APP scams occur when individuals are tricked into transferring money directly to scammers. These scams often involve social engineering tactics, with fraudsters posing as trusted individuals or legitimate entities such as banks, HMRC, or even family members in distress. Unlike many scams where funds are withdrawn without the account holder’s consent, APP scams involve victims making the payment themselves, making the transaction much harder to reverse. Examples of APP scams include:
- Invoice fraud: Businesses or individuals receive fake invoices from scammers posing as trusted suppliers, often with altered payment details.
- Impersonation fraud: Fraudsters pretend to be bank representatives, the police, or government agencies, convincing victims to transfer money to a “safe account” due to supposed security issues with their bank account.
- Romance scams: Using dating platforms, scammers build trust over time and eventually fabricate emergencies, asking for financial help that is never repaid.
New rules on app scam reimbursements
As APP scams have become more prevalent, the need for enhanced consumer protection and financial recourse has grown. On 7th October 2024, the Payment Systems Regulator introduced new rules on APP scam reimbursements. Here’s what has changed:
- Increased protection and reimbursement requirements: Banks and payment service providers (PSPs) are now required to reimburse victims of APP scams in many cases, especially where the scam involves significant manipulation or deception by the fraudster. This new requirement is intended to improve trust in digital payments by ensuring that customers are better protected when these scams occur.
- Standardised reimbursement limits: Under the new rules, reimbursement caps are set at £85,000 per scam incident, which aims to cover a large percentage of high-value transactions commonly targeted by scammers. This cap means that individuals and businesses now have a greater safety net in cases where large sums of money are involved.
- Fair treatment and assessment criteria: The rules also set out specific criteria for how banks must assess each case of APP fraud, considering factors such as the vulnerability of the victim and the complexity of the scam. The emphasis is on ensuring that banks treat victims fairly and that individual circumstances are fully considered.
- Transparency and reporting requirements: Financial institutions must maintain detailed records and report instances of APP scams, along with their decisions on reimbursements. This transparency aims to foster accountability among banks while also giving regulatory bodies clearer insight into the effectiveness of the measures.
How to stay protected against APP scams
With APP scams being increasingly sophisticated, vigilance and proactivity are essential to staying protected. Here are some preventative tips to consider:
- Verify all payment requests: Before transferring funds, verify the request’s legitimacy by contacting the individual or company directly using official contact details. For businesses, implementing internal checks and processes for verifying payment details can also be effective.
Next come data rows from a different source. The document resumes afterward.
Within r2SCAN meta-GGA, Pb₃Sn₅Si₂ in No. 44 ((010)-plane biaxial strain: -4.5%) is found to have an average volume per atom of 32.1 Å³/atom.
Within DFT (PBEsol), AuPd₂Te₆ in No. 162 is found to have an average volume per atom of 24.4 Å³/atom.
SnTi₃O₈ in No. 71 was studied in HSE06 hybrid DFT, where its average volume per atom equals 10.7 Å³/atom.
As measured, MgCuSb (F-43m) has a volume of 19.55 Å³/atom (diffraction). Within LAK, half-Heusler MgCuSb in F-43m is found to have an average volume per atom of 20.4 Å³/atom.
Within r2SCAN meta-GGA, Ir₃Ru₂NiBa₃As₆ in No. 22 ((100)-plane biaxial strain: +2.4%) is found to have an average volume per atom of 22.0 Å³/atom.
Within PET-MAD-S 1.6 (machine-learned potential), CsTaAs2O8 in C2/m (+0.5% biaxial strain in the (010) plane) is found to have an average volume per atom of 18.1 Å³/atom.
CuNa₂SbS₄ in No. 38 ((001)-plane biaxial strain: -3%) was studied in DFT (PBEsol), where its average volume per atom equals 24.3 Å³/atom.
Ti₂PbBaO₆ in No. 25 was studied in HSE06 hybrid DFT, where its average volume per atom equals 12.7 Å³/atom.
Within TPSS, ordered In₀.₅Al₀.₅Te in No. 160 is found to have an average volume per atom of 28.6 Å³/atom.
Within vdW-DF-cx, In₂B₂P₃As in No. 156 is found to have an average volume per atom of 18.0 Å³/atom.
SnPbGa₂Rb₂ in No. 99 was studied in DFT (PBEsol), where its average volume per atom equals 32.5 Å³/atom.
Rb3RhClF5 in Cm was studied in DFT (PBEsol), where its average volume per atom equals 23.7 Å³/atom.
Hg₃SeTe₂ in No. 119 (under 4 GPa) was studied in r2SCAN meta-GGA, where its average volume per atom equals 31.1 Å³/atom.
Within PET-OMat-S (machine-learned potential), Mg3Y2Lu2Co2 in Pm is found to have an average volume per atom of 23.3 Å³/atom.
Within HSE12s, Zn₂MoTi₂Zr in No. 65 (+1.5% strain applied along the [001] axis) is found to have an average volume per atom of 16.8 Å³/atom.
Within PET-OMat-S (machine-learned potential), CoTa₂B₂ in No. 71 is found to have an average volume per atom of 11.1 Å³/atom.
Sb₆MoO₁₂ in No. 148 was studied in PET-OMAD-S (machine-learned potential), where its average volume per atom equals 15.3 Å³/atom.
Within PET-OMat-S+D3(BJ) (machine-learned potential), SnK₂F₆ in No. 162 is found to have an average volume per atom of 18.1 Å³/atom.
When unstrained K2MnS2 (Ibam) is measured, the volume is 27.06 Å³/atom (diffraction). K2MnS2 in Ibam (+0.75% uniaxial strain along [100]) was studied in MACE-MPA-0+D3(BJ) (machine-learned potential), where its average volume per atom equals 26.8 Å³/atom.
Within r²SCAN+SOC, Zr₄MgN₅ in No. 71 ((001)-plane biaxial strain: -1.5%) is found to have an average volume per atom of 11.5 Å³/atom.
As measured, C10H8BrN3O2 (P21/m) has a volume of 11.20 Å³/atom (250 K, diffraction). C₁₀H₈BrN₃O₂ in No. 11 was studied in rVV10, where its average volume per atom equals 10.5 Å³/atom.
When unstrained LiBGeO4 (I-4) is measured, the volume is 9.99 Å³/atom (diffraction). Within DFT (PBEsol), LiBGeO₄ in No. 82 ((110)-plane biaxial strain: -0.5%) is found to have an average volume per atom of 10.0 Å³/atom.
WOBr2I2 in P-1 (P-1 order with 71% unlike pairs) was studied in rev-vdW-DF2, where its average volume per atom equals 28.8 Å³/atom.
Ta₂AgNaN₄ in No. 5 (ordered, space group C2) was studied in PET-OMAD-S (machine-learned potential), where its average volume per atom equals 14.8 Å³/atom.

- Look out for red flags: Scammers often use high-pressure tactics, like claiming urgent action is required. Be wary of unsolicited calls or messages that require immediate transfers.
- Use banking tools for security: Many banks now offer features such as payee name verification and two-factor authentication. Use these security options wherever possible.
What do I do if I’ve been a victim of an Authorised Push Payment scam?
If you’ve been a victim of an Authorised Push Payment scam, it’s crucial to act quickly. First, contact your bank's fraud department immediately to report the scam and request guidance on next steps. You should also report the incident to Action Fraud, the UK’s national fraud and cybercrime reporting centre, to help authorities track and investigate these scams.
Make sure to keep detailed records of all communications including taking screenshots related to the fraud, payments, and any reference numbers provided by the bank or Action Fraud, as these records can be useful if further follow-up or if evidence is required. Remember, swift action can increase your chances of recovering funds and can help protect others by contributing to broader anti-fraud efforts.
We hope you have found this blog useful and please do share with your contacts if you think it might help someone you know. If you’re a client of LWA and think you might have received an APP scam email or text from HMRC, you are welcome to check it with us first – contact our Manchester office on 0161 905 1801 or our Warrington office on 01925 830 830 or email us at mail@lwaltd.com.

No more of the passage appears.